The Maria Tsakos TCM Academy was started just last year, however it has already established its own technologically advanced bridge (Figure 4), engine room and cargo handling simulators and holds regular training sessions for both shore and sea staff. During the staff. During the project it was investigated how to make full use of this competitive advantage by close integration on both training and assessment of personnel. An active use of the training simulator for practicing on scenarios with incident reports from the maritime industry as well as from the own fleet is an example of how this can be done.

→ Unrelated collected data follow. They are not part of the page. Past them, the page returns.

Computed values

formula; space group; system; theory; remark; result
Rb2Ni2TeO6; C2/m; -; r2SCAN+U; without LO-TO splitting; top optical phonon 643 cm-1
Sr4PtO6; R-3c; p-type conduction; r2SCAN+SOC; The holes are so heavy that they may hop rather than move in bands, which the calculation assumes; "Seebeck coefficient at 900 K (doping 1e+18 per cm³) 811 μV/K; Seebeck coefficient at 900 K (doping 1e+19 per cm³) 613 μV/K; Seebeck coefficient at 900 K (doping 1e+20 per cm³) 414 μV/K; Seebeck coefficient at 900 K (doping 1e+21 per cm³) 212 μV/K"
WRh3; P6_3/mmc; -; r2SCAN; -; "mean phonon frequency (W) 135 cm-1; mean phonon frequency (Rh) 186 cm-1"
Sc2O3; R-3c; CB electrons; HSE06+SOC; -; "highest power factor over relaxation time (300 K) 41 ×10¹⁰ W/(m K² s); highest power factor over relaxation time (600 K) 70 ×10¹⁰ W/(m K² s); highest power factor over relaxation time (900 K) 81 ×10¹⁰ W/(m K² s)"
V5O12; C2; -; r2SCAN+U; -; volume 13.9 Å³/atom
LiP; P2_1/c; -; HSE06+SOC; -; undoped conductivity over relaxation time (900 K) 0.00090 ×10¹⁸ per Ω m s
TiS3; P2_1/m; -; r2SCAN and r2SCAN+rVV10; -; "electronic permittivity 9.71; ionic permittivity 3.79; refractive index 3.12; birefringence 1.048; reflectance below the gap 0.264; electronic polarisability 13.2 Å³ per formula unit"
LiLa(CO3)2; C2/c; -; r2SCAN; -; static permittivity 9.3
K2NaGaP2; Ibam; -; r2SCAN+rVV10; -; calculated band gap 1.82 eV
RuO2; P4_2/mnm; -; r2SCAN; -; "mean linear thermal expansion (1000 K) 6.6 ppm/K; mean linear thermal expansion (1300 K) 6.7 ppm/K"
K3B6O10Cl; R3m; temperature: 600 K; r2SCAN; -; "lattice thermal conductivity (a) 1.4 W/(m K); lattice thermal conductivity (b) 1.4 W/(m K); lattice thermal conductivity (c) 1.2 W/(m K)"
Gd3FeAlS7; P63; at 300 K; r2SCAN; -; "median free path (heat carriers) 12 nm; median speed (heat carriers) 2.4 km/s; median lifetime (heat carriers) 3.9 ps"
GaNbO4; P2/c; holes; r2SCAN+SOC; -; "Seebeck coefficient at 900 K (doping 1e+18 per cm³) 878 μV/K; Seebeck coefficient at 900 K (doping 1e+19 per cm³) 680 μV/K; Seebeck coefficient at 900 K (doping 1e+20 per cm³) 481 μV/K; Seebeck coefficient at 900 K (doping 1e+21 per cm³) 284 μV/K"
LaBiCu2O2Se2; P4mm; -; r2SCAN; -; "electron Frohlich coupling 0.827; electron polaron binding 23 meV; electron polaron mass 0.23 m_e; hole Frohlich coupling 2.23; hole polaron binding 64 meV; hole polaron mass 2.3 m_e"
MnOF; P41212; at 600 K; r2SCAN+U; -; "lattice thermal conductivity within one 100 nm grain (a) 4.2 W/(m K); lattice thermal conductivity within one 100 nm grain (b) 4.2 W/(m K); lattice thermal conductivity within one 100 nm grain (c) 5.8 W/(m K)"
GaAlN2; P3m1; p-type conduction; r2SCAN+SOC; -; "highest power factor over relaxation time (300 K) 13 ×10¹⁰ W/(m K² s); highest power factor over relaxation time (600 K) 41 ×10¹⁰ W/(m K² s); highest power factor over relaxation time (900 K) 67 ×10¹⁰ W/(m K² s)"
ZnGa4As4S; R3m; p-type conduction; HSE06+SOC; -; "highest power factor over relaxation time (300 K) 3.0 ×10¹⁰ W/(m K² s); highest power factor over relaxation time (600 K) 8.8 ×10¹⁰ W/(m K² s); highest power factor over relaxation time (900 K) 18 ×10¹⁰ W/(m K² s)"
Li3SmBi2; P-3m1; electrons; HSE06; -; "Seebeck coefficient at 600 K (doping 1e+18 per cm³) -5 μV/K; Seebeck coefficient at 600 K (doping 1e+19 per cm³) -28 μV/K; Seebeck coefficient at 600 K (doping 1e+20 per cm³) -138 μV/K; Seebeck coefficient at 600 K (doping 1e+21 per cm³) -83 μV/K"
CuPdO2; Pmna; temperature: 600 K; r2SCAN; -; "lattice thermal conductivity within one 100 nm grain (a) 14 W/(m K); lattice thermal conductivity within one 100 nm grain (b) 14 W/(m K); lattice thermal conductivity within one 100 nm grain (c) 16 W/(m K)"
hexagonal YGaO3; P6_3cm; temperature: 300 K; r2SCAN; -; "lattice thermal conductivity 11 W/(m K); isotopically pure lattice thermal conductivity 11 W/(m K); lattice thermal conductivity in 100 nm grains 5.8 W/(m K); lattice thermal diffusivity 4.3 mm²/s; isochoric heat capacity 2.63 MJ/(m³ K); heat capacity weighted anharmonic linewidth percent of frequency 2.8"
Ag3(PF6)F2; C222; -; r2SCAN and r2SCAN+rVV10; -; "refractive indices for light polarised (along a) 1.583; refractive indices for light polarised (along b) 1.574; refractive indices for light polarised (along c) 1.594"
NbSe2Br2; C2/m; at 300 K; r2SCAN+rVV10; -; "median speed (heat carriers along the best direction) 2.1 km/s; median lifetime (heat carriers along the best direction) 18 ps"
Gd3TaO7; Pnma; -; r2SCAN; -; sizes of spin moments (with spin-orbit coupling, Gd) 6.83 μB
CaGaB3O7; Cmme; CB electrons; HSE06+SOC; -; "Seebeck coefficient at 900 K (doping 1e+18 per cm³) -570 μV/K; Seebeck coefficient at 900 K (doping 1e+19 per cm³) -373 μV/K; Seebeck coefficient at 900 K (doping 1e+20 per cm³) -186 μV/K"
half-Heusler DyNiBi; -; -; r2SCAN; -; "mean phonon frequency (Dy) 112 cm-1; mean phonon frequency (Ni) 153 cm-1; mean phonon frequency (Bi) 101 cm-1"
Nb3Ir; Pm-3n; -; r2SCAN; -; "resistivity rise at 300 K 0.37 % per K; resistivity at 77 K 4.3 μΩ cm; resistivity of 8nm wire along best of three axes at 300 K 43 μΩ cm; current weighted mean free path at 300 K 5.4 nm; Drude lifetime at 300 K 9.4 fs; electronic thermal conductivity by Wiedemann Franz at 300 K 24 W/(m K)"
BiIn3S4; Cc; -; r2SCAN+rVV10; -; "energy above hull 118 meV/atom; cohesive energy 3.39 eV/atom; density 5.57 g/cm³; formation energy with spin-orbit coupling -0.532 eV/atom"
Sr2Zr3O8; C2/m; at 600 K; r2SCAN; -; "lattice thermal conductivity 3.3 W/(m K); isotopically pure lattice thermal conductivity 3.3 W/(m K); lattice thermal conductivity in 100 nm grains 2.5 W/(m K); lattice thermal diffusivity 1.3 mm²/s; isochoric heat capacity 2.52 MJ/(m³ K); heat capacity weighted anharmonic linewidth percent of frequency 4.8"
Ba4Bi2O9; P-1; holes; r2SCAN+SOC; "The undoped crystal's own electrons and holes change the coefficient by 10 μV/K or more up to 10¹⁸ per cm³ at 900 K, and the second set's often at heavier doping and lower temperature too. Those values hang on the gap, and on giving electrons and holes the same relaxation time. r2SCAN usually makes a gap too narrow. HSE06 gives these bands a gap of 2.25 eV; The holes are so heavy that they may hop rather than move in bands, which the calculation assumes"; "Seebeck coefficient at 300 K (doping 1e+18 per cm³) 702 μV/K; Seebeck coefficient at 300 K (doping 1e+19 per cm³) 503 μV/K; Seebeck coefficient at 300 K (doping 1e+20 per cm³) 304 μV/K; Seebeck coefficient at 300 K (doping 1e+21 per cm³) 95 μV/K"
Sr2Sb2O2Se3; C2/m; p-type conduction; HSE06+SOC; -; "Seebeck coefficient at 900 K (doping 1e+18 per cm³) 585 μV/K; Seebeck coefficient at 900 K (doping 1e+19 per cm³) 395 μV/K; Seebeck coefficient at 900 K (doping 1e+20 per cm³) 215 μV/K; Seebeck coefficient at 900 K (doping 1e+21 per cm³) 82 μV/K"
NaAlGe; P4/nmm; -; r2SCAN; In frozen waves, with the same functional and other k-points, the mode nearest to the one at 65 cm⁻¹ lies at 75, so that frequency is doubtful; "percent change of axes for 1 percent of volume (a) 0.27; percent change of axes for 1 percent of volume (c) 0.47"
NaLi2AsO4; Pmn2_1; -; r2SCAN; -; highest polar longitudinal frequency 898 cm-1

Assessment is an often underestimated, but nevertheless a critical task in the competence management process – The DNV GL review of the competence management system went into detail by reviewing how the assessment is performed, what guidance is available to the assessors, and how they were prepared and trained to make sure the assessment is performed consistently. Assessing people and communicating weaknesses and strengths is a difficult task and requires a significant amount of people skills such as communication, negotiation and psychological understanding. That is how, for example, can you make sure that the Captain, as the sole decision maker authority on-board the vessel, is evaluated and provided sufficient training and feedback without questioning his authority? The assessment is also the foundation on which the training plans are constructed, and it is therefore crucial to define training needs and ensure effectiveness of performed training. In most shipping segments, the international nature of the industry provides challenges with resources and offices spread around the globe. Varying locations and cultures need to be taken into consideration when designing an effective and flexible competence assurance management system.
“The cooperative attitude that TCM’s personnel showed us as an independent external partner assisted greatly in the fulfilment of the initial objectives of the project. Both areas of improvement and strengths could be openly discussed, and the project team was given full access to documentation as well as a significant amount of hours for interviews with relevant stakeholders.” concludes DNV GL Project manager Jarle Blomhoff.